## Action item
In the email thread about an NFS problem, which Redhat version does the client that is not on Redhat 8.0 run?

## Text passage

NFS problem
S. Johnson
zatharus at ncn.net
Thu Oct 2 14:45:44 EDT 2003
Hi Darin,
Thanks for responding...
At 12:31 10/02/03 -0400, you wrote:
>what OS are your nfs clients running? there are know problems between
>solaris and redhat 7.x and some 6.x. i did quite a bit of research into
>this back in january for a grid cluster i was putting together, check out
>this post. http://runlevelzero.net/pipermail/warewulf/2003-January/000100.html
My server and one client are Redhat 8.0, kernel version 2.4, the other
client is Redhat 7.2, but still has a 2.4 kernel.
>are you getting any errors like "kernel: nfs: task 2752 can't get a
>request slot"? i saw errors like this when i ran into nfs problems, the
>nfs server was solaris with linux clients in this instance.
Those errors look very close to the ones I was seeing. I did not write
them down, unfortunately, but I know they had "request slot" in the message.
Thanks for your input.
Sean Johnson
>S. Johnson wrote:
>>I have 2 client systems that need to access a mail volume via NFS. I
>>believe it is an optimization/setup problem, but am unsure of what to try
>>to resolve it. Here's the setup:
>>Server 3 - NFS Server, redhat 8.0, exporting /users from a fiber channel
>>array it hosts. Mail is sent to and picked up to users home directories,
>>so there is a lot of disk access happening with read and writes (4500
>>users). /etc/exports looks like this:
>>/db 192.168.1.0/255.255.255.0(rw,no_root_squash)
>>/isp 192.168.1.0/255.255.255.0(rw,no_root_squash)
>>/users 192.168.1.0/255.255.255.0(rw,no_root_squash)

## Record excerpts

Calculated properties

Task: estimate the r2SCAN result for a (112̄0) slab of InB₃N₄ (space group P3m1) (4.1 Å thick film).
Answer: E_surf 0.19 J m-2

Task: estimate the PBEsol result for the (100) surface of CaMnOS (space group Cmc21) (5.6 Å film) (remark: not the ground state).
Answer: E_surf 0.87 J m-2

Computed values

Calculations on polar orthorhombic Hf₀.₅Zr₀.₅O₂ (space group Pca2_1) with 6.25% of the cations replaced by Ba and 12.5% by Ta (stress-free, one quasi-random Hf13Zr13Ta4Ba2O64 cell) with r²SCAN (remark: not checked against measurements) yield an a-axis lattice constant of 5.308 Å, a cell parameter b of 5.093 Å and a unit-cell dimension along the c axis of 5.104 Å.
With HSE, we obtain for wz-Al₀.₇₅Sc₀.₂₅N alloyed with P at an anion fraction of 2.08% (stress-free, one quasi-random Al36Sc12PN47 cell) (remark: not checked against measurements) an a-axis lattice constant of 3.241 Å and a unit-cell dimension along the c axis of 5.002 Å.
Experiment gives Pb (P63/mmc) a = 3.48, c = 5.59 Å (diffraction). Calculations on hexagonal close-packed lead with RPBE (remark: the lattice has imaginary phonons at 295 K in one or more functionals) yield a cell parameter a of 3.5837 Å and a length of lattice vector c of 5.9649 Å.
With r2SCAN+rVV10, we obtain for polar orthorhombic (Pca21) Hf0.5Zr0.5O2 with La on 6.25% of the cation sites, Sc on 6.25% of the cation sites and compensating vacancies on 3.12% of the O sites (stress-free, one quasi-random Hf14Zr14La2Sc2O62 cell) (remark: not checked against measurements; the polar phase is strongly distorted) an a-axis lattice constant of 5.237 Å, a cell parameter b of 5.080 Å and a unit-cell dimension along the c axis of 5.127 Å.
Compound  Space group  Case  Functional  Remark  Surface energy σ [J m-2]
tetragonal NbRh  P4/mmm  (110) face, 8.0 Å film  PBEsol  -  2.79
anatase-type SnO2  I41/amd  (100) surface, 4.0 Å film  LDA  -  1.11
trigonal Pb3SeTe2  P-3m1  (10-10) face, 3.9 Å film  PBE  -  0.42
ScAlAs2  R-3m  (11-20) surface, 3.8 Å film  PBE  -  0.61
orthorhombic ordered Nb0.5Ta0.5  Cmmm  (100) face, 4.9 Å film  PBE  doubtful: it includes the strain energy of another functional's geometry  2.36
orthorhombic Mg2ZnO3  Immm  (010) face, 6.3 Å film  rigid-ion Morse (force field)  -  1.07
hexagonal NiFe  P-6m2  (11-20) face, 7.5 Å film  PBE  -  2.18
delafossite PdCoO2  R-3m  (11-20) face, 5.6 Å film  PBEsol  -  1.76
| the aqueous oxidation of the Si-Si bond of Si(OH)F2-SiH3 (a cluster model of silicon) by peracetic acid | 3 further explicit waters, etchant at 1 mol/L, multistep oxidation | ωB97M-V/SMD//B3LYP-D4 | this method missed its lab check | electronic energy of the reactant complex relative to the separated reactants -37.7 kJ/mol; electronic energy of the first transition state relative to the separated reactants (Si-O forms and H transfer) -15.2 kJ/mol; electronic energy of the intermediate relative to the separated reactants (adduct) -31.4 kJ/mol; electronic energy of the second transition state relative to the separated reactants (Si-O forms, Si-Si breaks and O-O breaks) -5.7 kJ/mol; electronic energy of the product complex relative to the separated reactants -596.4 kJ/mol |
| breaking of the silicon-silicon bond in Si(OH)3-SiH3 (a molecular model of silicon) by the F⁻ ion in water | associative pathway, 2 additional explicit waters, etchant concentration 1 mol/L | ωB97M-V/SMD//B3LYP-D4 | this method missed its lab check | electronic energy of the reactant complex relative to the separated reactants -65.9 kJ/mol; electronic energy of the first transition state relative to the separated reactants (Si-F forms) -39.9 kJ/mol; electronic energy of the first intermediate relative to the separated reactants (adduct) -58.4 kJ/mol; electronic energy of the second transition state relative to the separated reactants (Si-Si breaks) -27.5 kJ/mol; electronic energy of the second intermediate relative to the separated reactants (with the bond broken and a new group on the center) -51.3 kJ/mol; electronic energy of the third transition state relative to the separated reactants (H transfer) -39.8 kJ/mol |
| Si-O bond cleavage in Si(OH)3-OH by HF in aqueous solution | no further explicit waters, etchant at 1 mol/L, associative path | ωB97M-V/SMD//B3LYP-D4 | this method missed its lab check | electronic energy of the reactant complex relative to the separated reactants -27.5 kJ/mol; electronic energy of the first transition state relative to the separated reactants (Si-F forms and H transfer) 53.8 kJ/mol; electronic energy of the intermediate relative to the separated reactants (adduct) -45.9 kJ/mol; electronic energy of the second transition state relative to the separated reactants (Si-O breaks) -43.7 kJ/mol; electronic energy of the product complex relative to the separated reactants -62.1 kJ/mol |
| the aqueous cleavage of the Si-Si bond of SiH(SiH3)2-SiH3 (a cluster model of silicon) by HF with HCl | 3 further explicit waters, etchant at 1 mol/L, its parts already together, direct path with no adduct | ωB97M-V/SMD//B3LYP-D4 | this method missed its lab check | electronic energy of the reactant complex relative to the separated reactants -23.0 kJ/mol; electronic energy of the transition state relative to the separated reactants (Si-F forms, Si-Si breaks and 2 H transfers) 80.5 kJ/mol; electronic energy of the product complex relative to the separated reactants -110.6 kJ/mol |
| cleavage of the Si–O bond by H3PO4 in water for the Si(OSiH3)(OH)2-OH cluster model of SiO2 | associative pathway, 3 additional explicit waters, etchant concentration 1 mol/L | ωB97M-V/SMD//B3LYP-D4 | this method missed its lab check | electronic energy of the reactant complex relative to the separated reactants -53.9 kJ/mol; electronic energy of the first transition state relative to the separated reactants (Si-O forms and H transfer) -1.4 kJ/mol; electronic energy of the intermediate relative to the separated reactants (adduct) -22.8 kJ/mol; electronic energy of the second transition state relative to the separated reactants (Si-O breaks) -19.1 kJ/mol; electronic energy of the product complex relative to the separated reactants -59.1 kJ/mol |
| acid hydrolysis of the Si–Br bond in SiH(SiH3)2–Br (a cluster model of halogen-etched silicon) by H3O⁺ in aqueous solution | associative pathway, 3 additional explicit waters, etchant concentration 1 mol/L | ωB97M-V/SMD//B3LYP-D4 | this method missed its lab check; probably too high, as the hydronium must stay beside the bond | electronic energy of the reactant complex relative to the separated reactants -24.8 kJ/mol; electronic energy of the intermediate relative to the separated reactants (adduct) -21.7 kJ/mol; electronic energy of the second transition state relative to the separated reactants (Si-Br breaks and H transfer) -9.1 kJ/mol; electronic energy of the product complex relative to the separated reactants -16.1 kJ/mol |
| cleavage of the Ge–O bond by H3PO4 in water for the GeF3-OGe(OH)3 cluster model of GeO2 | associative pathway, 3 additional explicit waters, etchant concentration 1 mol/L | ωB97M-V/SMD//B3LYP-D4 | this method missed its lab check | electronic energy of the reactant complex relative to the separated reactants -53.2 kJ/mol; electronic energy of the first intermediate relative to the separated reactants (adduct) -112.2 kJ/mol; electronic energy of the second transition state relative to the separated reactants (Ge-O forms) -90.4 kJ/mol; electronic energy of the second intermediate relative to the separated reactants (adduct) -140.6 kJ/mol; electronic energy of the third transition state relative to the separated reactants (2 H transfers) -92.3 kJ/mol; electronic energy of the third intermediate relative to the separated reactants (adduct) -117.3 kJ/mol |
| cleavage of the Si–O bond by H3PO4 in water for the Si(OSiH3)(OH)2-OSiH3 cluster model of SiO2 | associative pathway, 3 additional explicit waters, etchant concentration 1 mol/L | ωB97M-V/SMD//B3LYP-D4 | this method missed its lab check | electronic energy of the reactant complex relative to the separated reactants -54.2 kJ/mol; electronic energy of the first transition state relative to the separated reactants (Si-O forms and H transfer) -23.3 kJ/mol; electronic energy of the first intermediate relative to the separated reactants (adduct) -28.7 kJ/mol; electronic energy of the second transition state relative to the separated reactants (H transfer) -7.1 kJ/mol; electronic energy of the second intermediate relative to the separated reactants (adduct) -13.0 kJ/mol; electronic energy of the third transition state relative to the separated reactants (Si-O breaks) -9.6 kJ/mol |
| aqueous cleavage of the Si-N bond of Si(OPO(OH)2)(OH)2-NHSiH3 (a cluster model of nitride in phosphoric acid) by water | pure water, 3 explicit water molecules added, via the associative pathway | ωB97M-V/SMD//B3LYP-D4 | this method missed its lab check | electronic energy of the reactant complex relative to the separated reactants -74.6 kJ/mol; electronic energy of the first transition state relative to the separated reactants (Si-O forms) -57.1 kJ/mol; electronic energy of the first intermediate relative to the separated reactants (adduct) -70.9 kJ/mol; electronic energy of the second transition state relative to the separated reactants (H transfer) -67.0 kJ/mol; electronic energy of the second intermediate relative to the separated reactants (adduct) -92.5 kJ/mol; electronic energy of the third transition state relative to the separated reactants (Si-N breaks) -69.3 kJ/mol |
| the aqueous cleavage of the Al-O bond of [Al(OH)3-OSi(OH)3]⁻ (a cluster model of a silicate of Al) by HCl | 3 further explicit waters, etchant at 1 mol/L, its parts already together, a path on which the metal first binds the new group | ωB97M-V/SMD//B3LYP-D4 | this method missed its lab check; includes the metal's uptake of water; the metal may hold too few waters; forms with a further bridge, which can be much lower, were left out | electronic energy of the reactant complex relative to the separated reactants -106.8 kJ/mol; electronic energy of the first transition state relative to the separated reactants (Al-Cl forms and H transfer) -48.2 kJ/mol; electronic energy of the intermediate relative to the separated reactants (with the bond whole and a new group other than water on the metal) -59.9 kJ/mol; electronic energy of the second transition state relative to the separated reactants (Al-O breaks) -53.9 kJ/mol; electronic energy of the product complex relative to the separated reactants -75.5 kJ/mol |
| the aqueous cleavage of the Ge-N bond of Ge(OH)3-NHGe(OH)3 (a cluster model of the oxidised surface of a nitride of Ge) by F⁻ | 3 further explicit waters, etchant at 1 mol/L, associative path | ωB97M-V/SMD//B3LYP-D4 | this method missed its lab check | electronic energy of the reactant complex relative to the separated reactants -72.8 kJ/mol; electronic energy of the first transition state relative to the separated reactants (Ge-F forms) -62.7 kJ/mol; electronic energy of the first intermediate relative to the separated reactants (adduct) -79.8 kJ/mol; electronic energy of the second transition state relative to the separated reactants (H transfer) -26.3 kJ/mol; electronic energy of the second intermediate relative to the separated reactants (adduct) -79.6 kJ/mol; electronic energy of the third transition state relative to the separated reactants (H transfer) -61.5 kJ/mol |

## Task result
That client runs Redhat 7.2.